4) Love when you’re angry

Anger is not always sin. God is “slow to anger” (Exodus 34:6), which implies anger exists, but love governs it. Becoming love doesn’t mean becoming passive. It means your anger becomes purposeful: not to punish, but to protect what is good. In ordinary moments, that might look like refusing to send the text you know will wound, choosing to breathe, pray, and respond as someone who belongs to Christ (James 1:19–20).
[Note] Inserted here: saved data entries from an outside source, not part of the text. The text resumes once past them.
Computed values

A neutral S-on-Ag antisite in AgMnTiS4 (space group Imma) (28-atom cell, from the pure elements) was studied in SevenNet-0 (machine-learned potential), where its energy of formation equals 1.05 eV.

Within r²SCAN+rVV10, Au substituting for Pt in BaPtSi3 (space group I4mm) (1 in 5) is found to have an energy of substitution of 1.20 eV.

Mo$_3$VTe$_2$Se$_6$ (space group Pm) was studied in rev-vdW-DF2, where its D(E) averaged from about 0.4 eV below to about 0.4 eV above E$_F$ equals 0.438 states/eV per atom.

The neutral point defect V$_\text{Be}$ (site 2 of 3) in Be$_3$HgZn$_2$Te$_6$ (space group P3m1) (36-atom cell, μ$_i$ = μ$_i$(pure element)) was studied in SevenNet-l3i5 (machine-learned potential), where its energy of formation equals 1.06 eV.

A neutral Co vacancy (next to 12 Ni) in Co3Ni7 (space group C2/m) (30-atom cell, Ni-rich) was studied in MACE-MPA-0 (machine-learned potential), where its energy of formation equals 1.43 eV.

VMo4Ge3 (space group I4/mcm) was studied in PET-MAD-S 1.6 (machine-learned potential), where its G$_{VRH}$ equals 115.2 GPa, its E$_{VRH}$ equals 290.0 GPa, its elastic stiffness coefficient c$_{11}$ equals 392.7 GPa, its elastic stiffness coefficient c$_{12}$ equals 131.2 GPa, its elastic stiffness coefficient c$_{13}$ equals 108.2 GPa and its elastic stiffness coefficient c$_{33}$ equals 332.1 GPa.

The (11-20) surface of RbK₃Na₂As₂ (space group No. 156) (slab thickness = 8.0 Å) was studied in r2SCAN meta-GGA, where its IP equals 2.43 eV.

Within HSE12s, Nb3Ir (space group Pm-3n) is found to have a D(E) averaged from about 0.4 eV below to about 0.4 eV above E$_F$ of 0.523 states/eV per atom.

Ge4Te3Se (space group Pm-3m) was studied in DFT-LDA, where its enthalpy of formation equals -0.13 eV/atom.

Within HSE06+D3(BJ), Cr$_2$Te$_2$BrI (space group Pmm2) is found to have a calculated band gap of 0.00 eV.

HfTiZrNi$_4$Si$_4$ (space group Imm2) was studied in PET-OMat-S (machine-learned potential), where its G$_{VRH}$ equals 101.5 GPa, its E$_{VRH}$ equals 253.8 GPa, its highest zone-center phonon frequency of the computed cell equals 417.9 cm⁻¹, its ΔH$_{mix}$ relative to Hf$_2$ZrNi$_4$Si$_4$ (Immm) and Ti$_2$ZrNi$_4$Si$_4$ (Immm) equals 4.671 meV atom⁻¹, its Voigt-Reuss-Hill Poisson ratio ν$_{VRH}$ equals 0.250 and its longitudinal sound velocity v$_l$ (polycrystalline) equals 6.465 km s⁻¹.

Pd$_5$AgAu$_2$ (space group Cmmm) was studied in r2SCAN meta-GGA, where its mean Au–neighbor distance (12 nearest neighbors) equals 2.817 Å.

SrGaF$_5$ (space group C2/c) was studied in HSE06 hybrid DFT, where its calculated band gap equals 8.25 eV.

TiVRuSn (space group F-43m) was studied in DFT (PBEsol) (remark: without LO-TO splitting), where its highest-frequency Γ mode without LO–TO splitting equals 256 cm⁻¹.

FeCoSi (010) (space group Pnma) (7.4 Å thin film) was studied in HISS, where its D(E) averaged from about 0.2 eV below to about 0.2 eV above E$_F$ equals 0.146 states/eV per atom, its electron spin polarization in an energy window around E$_F$ equals 40.16 % and its highest spin moment of any atom equals 3.252 μ_B.

Within DFT (PBEsol), RuCo$_2$Ni$_3$Al$_6$ (100) (space group P2/m) (18.1 Å thin film) is found to have a net spin moment of 0.03 μB/atom.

{"compound": "CdGa2", "space_group": "I41/amd", "method": "SCAN+rVV10", "density of states N(E) averaged over approximately E_F ± 0.4 eV [states/eV per atom]": 0.373}
{"compound": "CdS", "space_group": "P42/mnm", "method": "HSE", "computed lowest direct bandgap [eV]": 2.295, "experiment": "CdS (greenockite, P63mc): band gap = 2.4 eV"}
{"compound": "Cs6AgAuO2", "space_group": "P-6m2", "method": "GGA-PBEsol", "volume [Å³/atom]": 37.0}
{"compound": "Sr2CdC3N6", "space_group": "C2/m", "method": "PET-OMAD-S (machine-learned potential)", "volume [Å³/atom]": 15.4}
{"compound": "NbW3", "space_group": "Immm", "method": "mBEEF", "volume [Å³/atom]": 15.9}
{"compound": "HfIr2Ga", "space_group": "I4/mmm", "method": "GGA-PBEsol", "volume [Å³/atom]": 15.4}
{"compound": "Cr2InB2", "space_group": "Cmmm", "method": "GGA-PBEsol", "density of states N(E) averaged over approximately E_F ± 0.2 eV [states/eV per atom]": 0.715, "isotropic shear modulus μ (Hill approximation) [GPa]": 97.47, "Young's modulus (Voigt–Reuss–Hill average) [GPa]": 251.1, "ν_H": 0.288, "longitudinal wave speed c_L in a polycrystal [km/s]": 6.581, "polycrystalline transverse sound velocity [km/s]": 3.591}
{"compound": "Ti2C", "space_group": "Cmcm", "method": "r²SCAN", "volume [Å³/atom]": 13.1}
{"compound": "Pb2CdSn3Se6", "space_group": "C2/m", "method": "GGA-PBEsol", "remark": "without LO-TO splitting", "highest Γ-point phonon frequency [cm⁻¹]": 151}
{"compound": "BeZnTe2", "space_group": "R3m", "system": "+1.5% biaxial strain in the (0001) plane", "method": "PET-OMAD-S (machine-learned potential)", "volume [Å³/atom]": 25.6}
{"compound": "Ta4GeSi7", "space_group": "Pmm2", "system": "on the lattice of W4GeSi7", "method": "r²SCAN", "ρ(300 K) [μΩ-cm]": 8.4}
{"compound": "ZrSn2S3Se3", "space_group": "P3m1", "method": "evGW0@r2SCAN", "computed E_gap [eV]": 1.47}
{"compound": "CuAl2Se3I", "space_group": "Cm", "system": "at 8 GPa", "method": "HSE", "computed E_gap [eV]": 2.35}
{"compound": "Sr3Al", "space_group": "P4/mmm", "method": "PET-OMAD-S (machine-learned potential)", "lowest optical phonon frequency at Γ (imaginary shown as negative) [cm⁻¹]": 56.52}
{"compound": "CdMg3Se3Te", "space_group": "R3m", "method": "revTPSS", "volume [Å³/atom]": 28.8}
{"compound": "KRbSnCl6", "space_group": "P3m1", "method": "SOGGA", "remark": "doubtful: the cell and its end members may not have kept one structure", "enthalpy of mixing ΔH_mix from the P-3m1 end members Rb2SnCl6 and K2SnCl6 [meV atom⁻¹]": 0.040}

Computed values

triclinic ordered Ga0.5Al0.5As [P1], neutral Al-site vacancy (site 3 of 3), calculated in a cell of 24 atoms by MS2 => maximum local spin moment 0.145 Bohr magnetons
hexagonal vanadium monoselenide [P63/mmc], (11-20) face, 5.5 Å thick film by HSE03 (remark: not the ground state) => maximum local spin moment 2.208 Bohr magnetons
Cu3BiSe2O8Cl francisite by PBE+D3(BJ) => maximum local spin moment 0.603 Bohr magnetons
trigonal ordered In0.25Al0.75N [P3m1], neutral In-site vacancy, calculated in a cell of 32 atoms by r²SCAN => maximum local spin moment 0.607 Bohr magnetons
rutile-type vanadium(II) fluoride by GGA-PBE => maximum local spin moment 2.598 Bohr magnetons
cobalt disilicide, slab model of the (111) surface, ~12 Å thick, outermost Si replaced by W by GGA-PBE (remark: doubtful) => maximum local spin moment 0.251 Bohr magnetons
GaAl2B2N5 [R3m], C substituting for N (site 3 of 5), 6.67% C by GGA-PBE => maximum local spin moment 0.258 Bohr magnetons
trigonal MnFeTe2 [P-3m1], (10-10) face, 14.4 Å thick film by GGA-PBE => maximum local spin moment 3.632 Bohr magnetons
trigonal RuCo2 [P-3m1], (0001) face, 12.2 Å thick film by GGA-PBEsol (remark: not the ground state) => maximum local spin moment 1.485 Bohr magnetons
GeAsSe, In-on-Ge substitution (site 2 of 2) in a sheet, sublattice concentration 1/8 by DFT-LDA => maximum local spin moment 0.051 Bohr magnetons
rock-salt europium monoxide by GGA-PBEsol => maximum local spin moment 6.516 Bohr magnetons [experiment: ordered moment 6.9 μB (rock salt, for Eu)]
rhombohedral ReAg2Cl6 [R-3] by DFT-LDA => maximum local spin moment 2.025 Bohr magnetons
orthorhombic HfTi2VO8 [Cmmm] by MS2 => maximum local spin moment 0.949 Bohr magnetons
rutile-type cobalt(II) fluoride by GGA-PBEsol => maximum local spin moment 2.545 Bohr magnetons [experiment: ordered moment 2.57 μB (rutile, powder, for Co, neutron diffraction)]
wolframite nickel tungstate, (001) face, 7.4 Å thick film by GGA-PBEsol => maximum local spin moment 1.538 Bohr magnetons
rutile molybdenum dioxide [P42/mnm] by GGA-PBE => maximum local spin moment 1.146 Bohr magnetons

Simulation summary

a free-standing (101) film of 8 cation layers cut from polar orthorhombic (Pca21) Hf0.5Zr0.5O2, polar axis c, Hf and Zr in alternate planes, in-plane lattice relaxed, with areas as cut, with 1 × (OH⁻ added on the positive face and H⁺ added on the negative face) per 37 Å² cell by r2SCAN+rVV10 (remark: not checked against measurements) => bulk-referenced out-of-plane strain between cation planes 7 and 8 (labeled from the face with positive bound polarization charge) -9.2 %
isolated slab with 8 metal-atom layers built from bulk ferroelectric Pca21 HfO2 in the (011) orientation, polar axis c, with 2 × (OH⁻ added on the positive face and H⁺ added on the negative face) per 37 Å² cell by r2SCAN+rVV10 (remark: not checked against measurements; it may have no barrier to the lower form; only metastable) => bulk-referenced out-of-plane strain between cation planes 7 and 8 (labeled from the face with positive bound polarization charge) -4.7 %
freestanding (-101)-oriented monoclinic ZrO2 (P21/c) thin film with a thickness of 8 cation layers, with 3 NH3 taken up on each face per 35 Å² cell by r2SCAN+rVV10 (remark: not checked against measurements; some molecules are loosely bound and turn easily; sensitive to the arrangement of H) => relative change in interlayer spacing from the bulk value for cation layers 7 and 8 (layer 1 at the face with the higher vacuum level) -2.5 %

5) Love toward yourself in the mirror

This is where the gospel gets very personal. Some of us can imagine God loving everyone else, but when we look in the mirror, we see failure, weakness, old labels, and past versions of ourselves. But Scripture says, “There is therefore now no condemnation for those who are in Christ Jesus.” (Romans 8:1). If God is love, and you are in Christ, then your identity is no longer anchored in who you were. It is anchored in who He is and who you are in Him. Learning to “become love” includes learning to stop agreeing with condemnation. It includes learning to live from belovedness.

6) Love that stays

Ordinary love is often unglamorous endurance. God’s love is described as steadfast (Exodus 34:6). Jesus loves “to the end” (John 13:1). Becoming love looks like staying present, staying faithful, staying kind, staying obedient even when feelings rise and fall. Because love is not fragile. Love is covenant.

Love existed before time, entered time in Christ, and will fill eternity, so live now as a preview of what is coming: “Behold, I am making all things new” (Revelation 21:5). Don’t just say “God is love.” Live like Love has a name—and His name is Jesus.